One of NASA’s proposed missions, known as the Fast INfrared Exoplanet Spectroscopy Survey Explorer (FINESSE), could greatly improve our understanding of extrasolar worlds. If selected for development, the spacecraft will investigate at least 500 exoplanet atmospheres, providing detailed information about climate processes on distant alien planets.
FINESSE has been recently chosen by NASA for concept studies and evaluations. It is one of the agency’s six astrophysics Explorers Program proposals that could be selected by 2019 to proceed with construction and launch.
The mission’s main objective is to study the processes that govern planet formation and global climate. It will investigate the mechanisms that establish the atmospheric chemical composition of exoplanets as well as the processes involved in atmospheric evolution.
“FINESSE will spectroscopically observe the atmospheres of many hundreds of transiting exoplanets to measure their molecular abundances and thermal profiles,” Robert Zellem, FINESSE science team member at NASA’s Jet Propulsion Laboratory (JPL), told Astrowatch.net.
In order to conduct the planned studies, FINESSE will use the transit method. It will measure how a planet’s atmosphere absorbs light from its host star as a function of wavelength. This will allow it to infer the molecules in the planet’s atmosphere.
“By doing this for hundreds of planets, FINESSE will determine how planets form and the crucial factors that establish planetary climate,” Zellem said.
These observations will require a proper imaging system. That is why the FINESSE spacecraft will be equipped with a telescope with a 75-centimeter (29.5-inch) primary mirror and a spectrometer that will observe planets in the visible and infrared wavelengths (from 0.5 to 5 microns).
According to Zellem, wide spectral coverage will enable FINESSE to measure the abundances of molecules such as water, methane, carbon dioxide, and carbon monoxide as well as look for the presence of clouds and hazes.
Data collected by the spacecraft are expected to provide important information that could improve our knowledge about various exoplanets, from rocky terrestrial planets to gas giants like Jupiter.
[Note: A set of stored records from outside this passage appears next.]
Relaxed structures: Ni2Cu3

The amount of Pt in Ni2Cu3 was varied, by putting it in place of one Ni atom in cells of 35, 20 and 10 atoms. In each cell the atoms and the lattice relaxed.

Pt substituting for Ni in Ni2Cu3 (R-3m), 7.14% Pt, spin-polarized, relaxed in PBEsol:
{"group": "R3", "cell": {"a": 6.597, "c": 30.683}, "sites": [["Cu", "3a", 0, 0, 0.2281], ["Cu", "3a", 0, 0, 0.4289], ["Cu", "3a", 0, 0, 0.6289], ["Cu", "9b", 0.0466, 0.809, 0.2956], ["Cu", "9b", 0.0475, 0.8095, 0.8942], ["Cu", "9b", 0.0485, 0.806, 0.0968], ["Cu", "9b", 0.1393, 0.4241, 0.6276], ["Cu", "9b", 0.1423, 0.4291, 0.4288], ["Cu", "9b", 0.1441, 0.4284, 0.2277], ["Ni", "3a", 0, 0, 0.8282], ["Ni", "9b", 0.0433, 0.8107, 0.6954], ["Ni", "9b", 0.049, 0.8108, 0.4952], ["Ni", "9b", 0.1427, 0.4286, 0.8288], ["Ni", "9b", 0.1439, 0.4341, 0.0289], ["Pt", "3a", 0, 0, 0.0288]]}

Pt substituting for Ni in Ni2Cu3 (R-3m), 12.5% Pt, spin-polarized, relaxed in PBEsol:
{"group": "R3m", "cell": {"a": 5.006, "c": 30.79}, "sites": [["Cu", "3a", 0, 0, 0.2986], ["Cu", "3a", 0, 0, 0.5005], ["Cu", "3a", 0, 0, 0.7002], ["Cu", "9b", 0.0009, 0.5005, 0.2991], ["Cu", "9b", 0.0042, 0.5021, 0.5017], ["Cu", "9b", 0.1689, 0.3377, 0.0321], ["Ni", "3a", 0, 0, 0.9005], ["Ni", "9b", 0.0001, 0.5, 0.1003], ["Ni", "9b", 0.1672, 0.3344, 0.2334], ["Pt", "3a", 0, 0, 0.1002]]}

Pt substituting for Ni in Ni2Cu3 (R-3m), 25% Pt, spin-polarized, relaxed in PBEsol:
10
Lattice="0 -2.2113 -1.2767 0 0 -2.5534 20.4557 -0.7371 1.2767" pbc="T T T"
Cu 3.927 -1.474 -2.553
Cu 5.95 -2.211 -1.277
Ni 12.413 -2.211 -1.277
Ni 18.416 -2.211 -1.277
Ni 1.942 -0.737 -1.277
Pt 8.19 -0.737 -1.277
Cu 14.398 -0.737 -1.277
Cu 20.407 -0.737 -1.277
Cu 10.431 -1.474 0
Cu 16.431 -1.474 0

Pt substituting for Ni in Ni2Cu3 (R-3m), 25% Pt, spin-polarized, relaxed in r2SCAN (doubtful):
10
Lattice="0 -2.219 -1.2812 0 0 -2.5623 20.5626 -0.7397 1.2812" pbc="T T T"
Cu 3.947 -1.479 -2.562
Cu 5.973 -2.219 -1.281
Ni 12.481 -2.219 -1.281
Ni 18.512 -2.219 -1.281
Ni 1.951 -0.74 -1.281
Pt 8.232 -0.74 -1.281
Cu 14.478 -0.74 -1.281
Cu 20.513 -0.74 -1.281
Cu 10.491 -1.479 0
Cu 16.516 -1.479 0

Relaxed structures: NbN

In NbN, every Nb atom was replaced by V, Zr or Ta. Each began in the structure of NbN, and the atoms and the lattice relaxed within its symmetry.

NbN (Fm-3m), unstable to distortion according to a learned potential, relaxed in revPBE (GPAW):
{"group": "Fm-3m", "cell": {"a": 4.425}, "sites": [["N", "4a", 0, 0, 0], ["Nb", "4b", 0, 0, 0.5]]}

NbN (Fm-3m), unstable to distortion according to a learned potential, relaxed in LAK (VASP):
{"group": "Fm-3m", "cell": {"a": 4.455}, "sites": [["N", "4a", 0, 0, 0], ["Nb", "4b", 0, 0, 0.5]]}

VN (Fm-3m), unstable to distortion according to a learned potential, relaxed in revPBE (GPAW):
{"group": "Fm-3m", "cell": {"a": 4.15}, "sites": [["N", "4a", 0, 0, 0], ["V", "4b", 0, 0, 0.5]]}

ZrN (Fm-3m), relaxed in revPBE (GPAW):
{"group": "Fm-3m", "cell": {"a": 4.601}, "sites": [["N", "4a", 0, 0, 0], ["Zr", "4b", 0, 0, 0.5]]}

ZrN (Fm-3m), relaxed in LAK (VASP):
{"group": "Fm-3m", "cell": {"a": 4.629}, "sites": [["N", "4a", 0, 0, 0], ["Zr", "4b", 0, 0, 0.5]]}

TaN (Fm-3m), unstable to distortion according to a learned potential, relaxed in revPBE (GPAW):
{"group": "Fm-3m", "cell": {"a": 4.433}, "sites": [["N", "4a", 0, 0, 0], ["Ta", "4b", 0, 0, 0.5]]}

ZrN (Fm-3m), held on the lattice of NbN, relaxed in r2SCAN (VASP):
{"group": "Fm-3m", "cell": {"a": 4.411}, "sites": [["N", "4a", 0, 0, 0], ["Zr", "4b", 0, 0, 0.5]]}

ZrN (Fm-3m), held on the lattice of NbN, relaxed in revPBE (GPAW):
{"group": "Fm-3m", "cell": {"a": 4.425}, "sites": [["N", "4a", 0, 0, 0], ["Zr", "4b", 0, 0, 0.5]]}

ZrN (Fm-3m), held on the lattice of NbN, relaxed in LAK (VASP):
{"group": "Fm-3m", "cell": {"a": 4.455}, "sites": [["N", "4a", 0, 0, 0], ["Zr", "4b", 0, 0, 0.5]]}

FINESSE could help us discover what these alien worlds are like, determining what makes them they way they are, and allowing this knowledge to be applied in the broader planetary context, including the search for life outside of the Solar System.
If selected for the development, FINESSE is targeted for the launch around 2023. Zellem hopes that during its operational lifetime of two years it will carry out important observations of even more than 1,000 extrasolar worlds.
“FINESSE has the capability in its two-year mission to observe the atmospheres of over 1000 transiting exoplanets,” he concluded.